== Directions ==
Whenever the word "According" shows up in a line of the data, copy that line.

(Dataset entries)
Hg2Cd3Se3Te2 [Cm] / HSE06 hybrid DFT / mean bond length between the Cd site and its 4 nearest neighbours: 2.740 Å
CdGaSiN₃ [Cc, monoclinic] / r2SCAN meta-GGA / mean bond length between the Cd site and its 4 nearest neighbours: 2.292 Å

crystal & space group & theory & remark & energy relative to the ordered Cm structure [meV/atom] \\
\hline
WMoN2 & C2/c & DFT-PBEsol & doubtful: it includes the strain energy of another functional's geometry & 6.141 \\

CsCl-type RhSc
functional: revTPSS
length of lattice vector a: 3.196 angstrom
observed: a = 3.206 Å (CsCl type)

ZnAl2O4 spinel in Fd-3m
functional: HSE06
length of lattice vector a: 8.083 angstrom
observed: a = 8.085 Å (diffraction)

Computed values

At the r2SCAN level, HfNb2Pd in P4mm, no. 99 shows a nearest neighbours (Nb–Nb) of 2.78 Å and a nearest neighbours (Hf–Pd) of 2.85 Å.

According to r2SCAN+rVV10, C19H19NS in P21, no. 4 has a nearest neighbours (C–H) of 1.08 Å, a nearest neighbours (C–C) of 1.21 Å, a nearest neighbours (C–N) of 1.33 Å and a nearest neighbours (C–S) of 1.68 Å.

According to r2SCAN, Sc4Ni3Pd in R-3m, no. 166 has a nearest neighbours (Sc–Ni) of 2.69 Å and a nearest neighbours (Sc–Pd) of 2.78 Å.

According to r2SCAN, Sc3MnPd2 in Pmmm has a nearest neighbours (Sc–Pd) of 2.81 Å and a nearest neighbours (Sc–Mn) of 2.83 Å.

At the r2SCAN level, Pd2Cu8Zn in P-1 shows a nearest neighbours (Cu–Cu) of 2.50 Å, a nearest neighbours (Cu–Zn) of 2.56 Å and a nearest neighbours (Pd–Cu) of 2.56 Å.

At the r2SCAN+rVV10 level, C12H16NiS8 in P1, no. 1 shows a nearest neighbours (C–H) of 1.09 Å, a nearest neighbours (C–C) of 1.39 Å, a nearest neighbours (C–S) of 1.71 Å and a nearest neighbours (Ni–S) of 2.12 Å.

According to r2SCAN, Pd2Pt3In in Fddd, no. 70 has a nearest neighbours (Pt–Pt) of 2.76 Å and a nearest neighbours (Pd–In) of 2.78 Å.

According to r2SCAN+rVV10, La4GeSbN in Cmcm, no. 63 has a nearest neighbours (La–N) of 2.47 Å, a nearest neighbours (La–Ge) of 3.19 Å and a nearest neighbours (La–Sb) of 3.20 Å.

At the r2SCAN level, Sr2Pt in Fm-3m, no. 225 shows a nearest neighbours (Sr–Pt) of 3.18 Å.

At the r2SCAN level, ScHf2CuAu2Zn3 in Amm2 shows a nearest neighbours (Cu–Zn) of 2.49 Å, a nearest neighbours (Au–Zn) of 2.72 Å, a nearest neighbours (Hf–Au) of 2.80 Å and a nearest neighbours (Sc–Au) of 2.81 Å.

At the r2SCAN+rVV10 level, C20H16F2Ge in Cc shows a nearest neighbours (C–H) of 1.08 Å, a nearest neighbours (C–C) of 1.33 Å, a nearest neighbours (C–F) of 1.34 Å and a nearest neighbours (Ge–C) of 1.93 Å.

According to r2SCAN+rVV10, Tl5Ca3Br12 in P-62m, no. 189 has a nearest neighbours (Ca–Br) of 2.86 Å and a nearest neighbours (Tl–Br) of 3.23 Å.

== Answer to this task ==
According to r2SCAN+rVV10, C19H19NS in P21, no. 4 has a nearest neighbours (C–H) of 1.08 Å, a nearest neighbours (C–C) of 1.21 Å, a nearest neighbours (C–N) of 1.33 Å and a nearest neighbours (C–S) of 1.68 Å.
According to r2SCAN, Sc4Ni3Pd in R-3m, no. 166 has a nearest neighbours (Sc–Ni) of 2.69 Å and a nearest neighbours (Sc–Pd) of 2.78 Å.
According to r2SCAN, Sc3MnPd2 in Pmmm has a nearest neighbours (Sc–Pd) of 2.81 Å and a nearest neighbours (Sc–Mn) of 2.83 Å.
According to r2SCAN, Pd2Pt3In in Fddd, no. 70 has a nearest neighbours (Pt–Pt) of 2.76 Å and a nearest neighbours (Pd–In) of 2.78 Å.
According to r2SCAN+rVV10, La4GeSbN in Cmcm, no. 63 has a nearest neighbours (La–N) of 2.47 Å, a nearest neighbours (La–Ge) of 3.19 Å and a nearest neighbours (La–Sb) of 3.20 Å.
According to r2SCAN+rVV10, Tl5Ca3Br12 in P-62m, no. 189 has a nearest neighbours (Ca–Br) of 2.86 Å and a nearest neighbours (Tl–Br) of 3.23 Å.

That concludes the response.